RC: In the online space, we see a world of seven figure launches and it can set people up to feel like they’re not good enough.

I think that’s something more people need to hear is that the beginning of these programs, the beginning of the seven figure programs started as five people, 20 people.

The universe is never going to give you more than you can handle and trust me, if you don’t have infrastructure set up having suddenly a hundred, or more people in your program; you know how many times people email us, oh, “I’ve lost my password“.

The first time you run a program, guess who’s answering all those emails?

It’s you. Guess who’s dealing with the tech problems? It’s you. That’s why it’s really useful to have one person in your program first, you get out all those kinks when not too many people are watching, and that’s deliberate.

That is deliberate from the universe “This is all you can handle right now, get your ducks in a row, and then we’ll send you more people as you can handle more people, because otherwise it would send your life into chaos if you had a crazy successful program first time around”.

RC: I’d love to ask you about the transition towards having a signature program, and what did that look like for you? Because I know you used to work one on one, and now you don’t.

Then your signature content, and how did both of those things simplify your business, and what has the result been?

I started my blog under my name in 2011, at first it was deniseduffieldthomas.com, and I remember on the home page I had something like eight boxes of different content that people could click on and then read.

I was writing about all those topics for the first probably six months, maybe. But, what I realized is that I didn’t have that much to say about finding your soulmate, I didn’t have much to say about getting a raise in your job. I was like, “I just gave myself permission to let some of those topics fall away”.

Sometimes people get stuck there. You don’t have to be everything to everyone. That’s okay. That’s where I started to peel away things. Then in my practice, so I was seeing one to one clients, and I was really burning the candle at both ends.

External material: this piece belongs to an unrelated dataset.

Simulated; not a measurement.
{"formula": "La2BiAs3", "space_group": "Imm2", "property": "band gap", "method": {"name": "HSE06, without phonons or spin–orbit coupling, but for the values that name the coupling", "program": "dft", "known_error": "In our tests on 27 semiconductors to which it gave under 1 eV, HSE06 missed the measured gap by 0.2 eV on average."}, "notes": ["The change that spin–orbit coupling makes to the gap is from HSE06 made self-consistent with it.", "In our tests on 16 gaps under 4 eV, HSE06 with the coupling was 0.2 eV narrower than measured on average, and it can be 1 eV narrower in an ionic crystal.", "Coordinates of k are in the reciprocal axes of the conventional cell."], "caution": "Some of these results are doubtful; see the notes after them.", "values": {"band_gap_eV": 0.3, "gap_type": "indirect", "valence_top_at": "Γ", "conduction_bottom_at": "zone-boundary point k = (0, 1, 0)", "least_direct_gap_eV": 0.36, "least_direct_gap_at": "Γ", "band_gap_with_spin_orbit_eV": 0.0}, "structure": {"cell": {"a": 4.305, "b": 18.428, "c": 4.384}, "sites": [["La", "4d", 0, 0.3345, 0], ["Bi", "2a", 0, 0, 0.0715], ["As", "2b", 0, 0.5, -0.008], ["As", "4d", 0, 0.167, 0.0064]], "relaxed_in": "r²SCAN+rVV10", "starting_structure": "a calculated one from the Alexandria database"}, "ground_state": {"method": "r²SCAN+rVV10", "program": "dft", "energy_above_hull_meV_per_atom": 41, "band_gap_eV": 0.25, "band_gap_with_spin_orbit_eV": 0.0, "magnetic_order": "none"}, "notes_on_the_results": {"notes": ["With the coupling, any gap is under 0.05 eV."]}, "run_times": {"this_property": ["HSE06 single point with band energies, 5 runs (6 atoms): from 23 s (72 k-points, bands at 4 k-points) to 41 s (144 k-points, bands at 5 k-points) on 16 vCPUs (AMD EPYC), summing to 2.5 min.", "HSE06+SOC single point with band energies (6 atoms, 72 k-points, bands at 1 k-point): 2.3 min on 16 vCPUs (AMD EPYC).", "Together these used 78 vCPU-minutes."]}}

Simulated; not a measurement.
{"formula": "RhAs3", "space_group": "Im-3", "property": "the elastic constants, and the bulk, shear and Young's moduli", "method": {"name": "small strains, starting from the crystal as relaxed in SCAN", "program": "VASP 6.6.1", "run_in": "SCAN", "as_run": ["VASP strained the relaxed crystal, in SCAN."], "in_general": "The cell is strained slightly along each independent direction, its atoms are relaxed, and the elastic constants are read from the stresses, in the ground state's own method and magnetic order. The moduli are Hill's means for a dense polycrystal at 0 K. They say how a perfect crystal gives at first, and nothing of when it yields or breaks. Our DFT code, VASP or ABINIT gives the forces and stresses, and our own scripts fit the constants to them. Outside our DFT code they also relax the atoms, and they correct VASP's stress for its cutoff."}, "notes": ["VASP strained the relaxed crystal, in SCAN."], "values": {"bulk_modulus_in_GPa": 133, "shear_modulus_in_GPa": 85, "Young's_modulus_in_GPa": 210}, "structure": {"cell": {"a": 8.458}, "sites": [["Rh", "8c", 0.25, 0.25, 0.25], ["As", "24g", 0, 0.1465, 0.3482]], "relaxed_in": "SCAN", "starting_structure": "a measured one from the Crystallography Open Database"}, "notes_on_the_results": {"notes": ["Elastic constants in GPa (atoms relaxed under strains of about 2%): C₁₁ = 254, C₁₂ = 72.3, C₄₄ = 81.1.", "A polycrystal, by Hill's mean: bulk modulus 133 GPa, shear modulus 84.8 GPa, Young's modulus 210 GPa, Poisson's ratio 0.24."]}, "run_times": {"this_calculation": ["The learned potential PET-OMat, finite-difference Hessian to precondition DFT's relaxation, 2 runs (16 atoms): 16 s each on 4 vCPUs (Intel Xeon).", "VASP, SCAN relaxation in a fixed cell for the elastic constants, 2 runs (16 atoms, 8×8×8 k-mesh, 3 steps): 34 to 38 min each on 32 vCPUs (AMD EPYC).", "Together these used 39 vCPU-hours."]}}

I could do that then, because I didn’t have kids. I was getting up at, sometimes, at 4:30 in the morning to coach a client in the UK, because I didn’t have any boundaries and I felt bad about asking them to get up a little bit early or to stay up a little bit late.

Then I would work all day long, and I would even have coaching sessions at night, 9:00, 10 o’clock at night, sometimes. Again, to accommodate people because I didn’t want to set boundaries.

I think what I’ve been really good at, and this is where the simplification comes from, I look at:

  • what’s not working in my life?
  • What’s causing me stress?
  • What’s annoying me?
  • What’s keeping me up at night?

I’m an incredibly lazy person. I really like my create to comforts, so after doing that, I made and online calendar that people could just book in with me during my set work hours. Then I was like, what if I didn’t coach on Friday’s? What if I didn’t coach on Monday’s?

What if I just had Tuesday, Wednesday, and Thursday as my coaching days? It just came from that and then I was like, “I’m really booked out, what if I increase my prices? Oh, okay, I’m still getting clients. What if I increase my prices more?”

And that became “what if I took all this stuff that I teach my one to one clients, and put it in a course?” That’s just honestly how my simplification stuff works, it’s always just like, “I didn’t like doing that, I didn’t like staying awake until two, three o’clock doing a sales page, what if I outsource that to someone else? What would that look like?”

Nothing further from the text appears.